Using the sample data below, I would like to get the total number of users who own at least 2 phones on a histogram.
Let me explain with a simple example:
Create mappings
PUT sales
{
"settings": {
"number_of_shards": 5,
"number_of_replicas": 1
},
"mappings": {
"transactions": {
"properties": {
"username": {
"type": "keyword"
},
"phone": {
"type": "keyword"
},
"createdOn": {
"type": "date",
"format": "yyyy-MM-dd HH:mm:ss"
}
}
}
}
}
Sample Data:
POST /sales/transactions/_bulk
{ "index":{} }
{"username": "john","phone": "iPhone 5","createdOn": "2018-01-01 11:20:39"}
{ "index":{} }
{"username": "john","phone": "Samsung S4","createdOn": "2018-01-02 11:20:39"}
{ "index":{} }
{"username": "eve","phone": "iPhone X","createdOn": "2018-01-01 11:20:39"}
{ "index":{} }
{"username": "mary","phone": "iPhone 6","createdOn": "2018-01-03 11:20:39"}
{ "index":{} }
{"username": "joe","phone": "iPhone 7","createdOn": "2018-01-05 11:20:39"}
{ "index":{} }
{"username": "luke","phone": "iPhone 8","createdOn": "2018-01-07 11:20:39"}
{ "index":{} }
{"username": "aladin","phone": "Samsung S5","createdOn": "2018-01-08 11:20:39"}
{ "index":{} }
{"username": "aladin","phone": "Samsung S8","createdOn": "2018-01-08 11:20:39"}
We can get a list of users who own at least 2 phones by running the following query:
GET /sales/transactions/_search
{
"size": 0,
"query": { "match_all": {} },
"aggs": {
"rich_users_over_time": {
"date_histogram": {
"field": "createdOn",
"interval": "month",
"format": "yyyy-MM",
"min_doc_count": 1,
"time_zone": "UTC"
},
"aggs": {
"user": {
"terms": {
"size": 10,
"field": "username",
"min_doc_count": 2
}
}
}
}
}
}
Result:
"rich_users_over_time": {
"buckets": [
{
"key_as_string": "2018-01",
"key": 1514764800000,
"doc_count": 8,
"user": {
"doc_count_error_upper_bound": 0,
"sum_other_doc_count": 0,
"buckets": [
{
"key": "aladin",
"doc_count": 2
},
{
"key": "john",
"doc_count": 2
}
]
}
}
]
}
}
I want the total count of users and not the list of each user.

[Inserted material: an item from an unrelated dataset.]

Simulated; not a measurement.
{"formula": "LaMn7O12", "space_group": "C2/m", "property": "magnetic ground state among collinear orders", "method": {"name": "r²SCAN+U (U = 1.7 eV on Mn)", "program": "dft", "known_error": "On oxides and halides with a U in our tests, it told rightly whether a magnet has a net moment or is an antiferromagnet in 158 of 184, missed measured ordered moments by 0.3 μB on average, and gave an order to 10 of 11 that really have none."}, "notes": ["The moments are spins alone, and a site's is that within a sphere whose radius is about 0.4 of its atom's shortest bond.", "A label such as Mn1 counts that element's sites, in the structure's order.", "The polarisation is averaged over about 0.1 eV."], "caution": "Some of these results are doubtful; see the notes after them.", "structure": {"cell": {"a": 10.565, "b": 7.473, "c": 7.477, "beta": 134.61}, "sites": [["La", "2a", 0, 0, 0], ["Mn", "2b", 0, 0.5, 0], ["Mn", "2c", 0, 0, 0.5], ["Mn", "2d", 0, 0.5, 0.5], ["Mn", "4e", 0.25, 0.25, 0], ["Mn", "4f", 0.25, 0.25, 0.5], ["O", "4i", 0.1726, 0, 0.8651], ["O", "4i", 0.1776, 0, 0.4879], ["O", "8j", 0.0081, 0.3096, 0.8327], ["O", "8j", 0.1905, 0.3242, 0.6874]], "relaxed_in": "r²SCAN+U (U = 1.7 eV on Mn)", "starting_structure": "a calculated one from the Materials Project"}, "values": {"magnetic_order": "ferromagnetic", "kind_of_order_is_decided_in_this_method": false, "net_moment_μB_per_formula_unit": 28.0, "magnetisation_T": 1.55, "site_moments_μB": {"Mn1": 3.47, "Mn2": 3.49, "Mn3": 3.5, "Mn4": 3.4, "Mn5": 3.53, "O1": -0.03, "O4": -0.03}, "spin_polarisation_at_fermi_level_percent": 100, "whole_band_gap_of_the_insulating_spin_eV": 4.08, "list_of_orders": [{"order": "parallel spins", "energy_meV_per_magnetic_atom": 0}, {"order": "spins opposed in all of the Mn1–Mn4 pairs at 3.24 Å, none of the Mn2–Mn5 pairs at 3.24 Å and none of the Mn3–Mn5 pairs at 3.24 Å", "energy_meV_per_magnetic_atom": 18.8}, {"order": "spins opposed in none of the Mn1–Mn4 pairs at 3.24 Å, all of the Mn2–Mn5 pairs at 3.24 Å and none of the Mn3–Mn5 pairs at 3.24 Å", "energy_meV_per_magnetic_atom": 19.4}]}, "measured": ["The measured magnetic order is ferrimagnetic, at 1.5 K, by neutron diffraction, on a polycrystal (Johnson et al., arXiv:1808.09155, 2018).", "The measured net moment is 4 μB per formula unit, a remanent moment, at a low temperature, by magnetisation measurements, on a polycrystal (Johnson et al., arXiv:1808.09155, 2018).", "The measured ordered moment of its Mn atoms is 3.86 μB, the largest, on the A-site manganese, at 1.5 K, by neutron diffraction, on a powder (Johnson et al., arXiv:1808.09155, 2018).", "A real order can be non-collinear, or repeat over a longer distance than any of the few arrangements that are calculated.", "A measured moment includes the orbital part, which a calculation without spin–orbit coupling leaves out.", "An ordered moment that is measured by neutrons includes the orbital part, and in an antiferromagnet is lowered by zero-point fluctuations of the spins, while a calculated one is the spin within a sphere.", "Measured: net moment 0.2 μB/atom (a remanent moment, at a low temperature, by magnetisation measurements, on a polycrystal)."], "ground_state": {"method": "r²SCAN+U", "program": "dft", "energy_above_hull_meV_per_atom": 7}, "notes_on_the_results": {"notes": ["By their coarse meshes of k-points, the list's energies can be several meV off.", "This is the lowest state found from 40 collinear starts. The list's distances and energies, per Mn, are from rougher runs with fewer k-points, on the structure relaxed from parallel spins. The list leaves out further states, from +22 up.", "The electrons with a U may settle in several states, and this is the lowest that a search found in this cell.", "It is a half-metal, with its gap in the minority spin.", "The crystal comes out as a metal with its U, which suits insulators: a U favours moments, and an order of charges or orbitals that would open a gap can be missed."]}}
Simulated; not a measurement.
{"formula": "La2MgGe6", "space_group": "C2/m", "property": "relaxed structure and formation energy", "method": {"name": "r²SCAN", "program": "dft", "known_error": "On alloys and other crystals with few anions or none in our tests, it missed measured formation enthalpies by 0.05 eV per atom and volumes by 1.5% on average. Its competing phases and elements may have used any of our builds. Put on one zero, their energies agreed within 0.13 meV per atom in nine of ten, but about one magnetic run in fifty ended in another state."}, "notes": ["A learned potential took the relaxation's first steps, and DFT finished it. No distortion of lower symmetry was looked for, except any that an order of spins or orbitals brings, so the crystal may be unstable against one.", "The hull is built from a list of measured and predicted phases of these elements, in the same method. Most of those were relaxed by a learned potential and then loosely by DFT, which in a few left the potential's cell as it was.", "The states at the Fermi level are averaged over about 0.1 eV.", "A label such as Ge1 counts that element's sites, in the structure's order.", "The formation energy is relative to double hcp La, hcp Mg and diamond Ge.", "Our list of phases has no other structure of this formula, so none was compared."], "structure": {"cell": {"a": 8.543, "b": 8.999, "c": 10.827, "beta": 101.49}, "sites": [["La", "8j", 0.0837, 0.2488, 0.3328], ["Mg", "4i", 0.2072, 0, 0.8288], ["Ge", "4i", 0.0798, 0, 0.1108], ["Ge", "4i", 0.1439, 0, 0.5663], ["Ge", "4i", 0.3586, 0, 0.4251], ["Ge", "4i", 0.4755, 0, 0.1108], ["Ge", "8j", 0.2224, 0.2956, 0.8895]], "relaxed_in": "r²SCAN", "before_relaxation": {"source": "a guess, made by putting other elements into another crystal's structure, and relaxing or resizing it with learned potentials", "space_group": "C2/m", "cell": {"a": 8.651, "b": 8.99, "c": 10.737, "beta": 101.65}, "sites": [["La", "8j", 0.0836, 0.2493, 0.3342], ["Mg", "4i", 0.2094, 0, 0.8387], ["Ge", "4i", 0.0799, 0, 0.1114], ["Ge", "4i", 0.1427, 0, 0.5681], ["Ge", "4i", 0.3573, 0, 0.4279], ["Ge", "4i", 0.476, 0, 0.1115], ["Ge", "8j", 0.222, 0.2981, 0.8888]]}}, "values": {"formation_energy_eV_per_atom": -0.582, "energy_above_hull_meV_per_atom": 0, "cohesive_energy_eV_per_atom": 4.23, "band_gap_eV": 0.0, "states_at_fermi_level_per_eV_per_atom": 0.19, "unenhanced_sommerfeld_coefficient_mJ_per_K2_per_mol_of_atoms": 0.45, "density_g_per_cm3": 6.01, "volume_Å3_per_atom": 22.66, "magnetic_order": "none", "dimensions_of_bonding": 3, "is_polar": false, "nearest_neighbours_Å": {"Ge–Ge": 2.48, "Mg–Ge": 2.66, "La–Ge": 3.21}, "neighbours": {"La": "10 Ge at 3.21 to 3.42 Å and 2 Mg at 3.54 and 3.55 Å", "Mg": "5 Ge (2 at 2.66, 2 at 2.74 and 1 at 2.79 Å) and 4 La (2 at 3.54 and 2 at 3.55 Å) [4 more Ge at 3.43 to 3.51 Å]", "Ge1, Ge4 and Ge5": "3 Ge at 2.48 to 2.52 Å, 1 Mg at 2.66 to 2.74 Å and 2 La at 3.21 to 3.30 Å", "Ge2": "2 Ge at 2.59 and 2.61 Å, 1 Mg at 2.79 Å and 6 La (2 at 3.27, 2 at 3.29 and 2 at 3.34 Å)", "Ge3": "2 Ge at 2.61 and 2.63 Å (108° apart) and 6 La (4 at 3.25 and 2 at 3.42 Å)"}, "lowest_mixture_of_other_formulas": [{"formula": "La6Ge11", "space_group": "P2_1/c", "share_of_atoms": 0.63, "formation_energy_eV_per_atom": -0.808, "structure_is_from": "the Materials Project"}, {"formula": "Ge", "share_of_atoms": 0.204}, {"formula": "Mg2Ge", "space_group": "Fm-3m", "share_of_atoms": 0.167, "formation_energy_eV_per_atom": -0.351, "structure_is_from": "the Materials Project"}], "energy_above_that_mixture_meV_per_atom": -15}, "notes_on_the_results": {"notes": ["No moments survive from a start with parallel spins.", "Its electrons could fill whole bands, but these overlap the next by at least 0.79 eV."]}, "run_times": {"relaxation_and_ground_state": ["The learned potential PET-MAD, first guess at the structure, which DFT may not use (18 atoms): 14 s on 4 vCPUs (AMD EPYC).", "r²SCAN single point (18 atoms, 30 k-points, spin-polarised): 38 s on 4 vCPUs (AMD EPYC).", "r²SCAN single point, 3 runs (18 atoms): from 8 s (96 k-points, light settings) to 21 s (240 k-points) on 16 vCPUs (AMD EPYC), summing to 46 s.", "r²SCAN relaxation (18 atoms, 108 k-points, 5 steps): 22 s on 16 vCPUs (AMD EPYC).", "r²SCAN single point with band energies, 3 runs (18 atoms, 120 k-points): from 18 s (bands at 25 k-points) to 44 s (bands at 202 k-points) on 16 vCPUs (AMD EPYC), summing to 85 s.", "Together these used 44 vCPU-minutes."]}}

I need something like this:
"aggregations": {
"rich_users_over_time": {
"buckets": [
{
"key_as_string": "2018-01",
"key": 1514764800000,
"doc_count": 4,
"types_count": {
"value": 2 <====== 2 users owning atleast 2 phones
}
}
]
}
}
While I could just iterate over the number of items in the bucket to get the total count, this is not a viable solution as I have thousands of terms in the bucket.
I have looked into using cardinality but that does not seem to solve the problem. I have a min_doc_count
in my query that needs to match at least 2 docs.
Any help will be highly appreciated.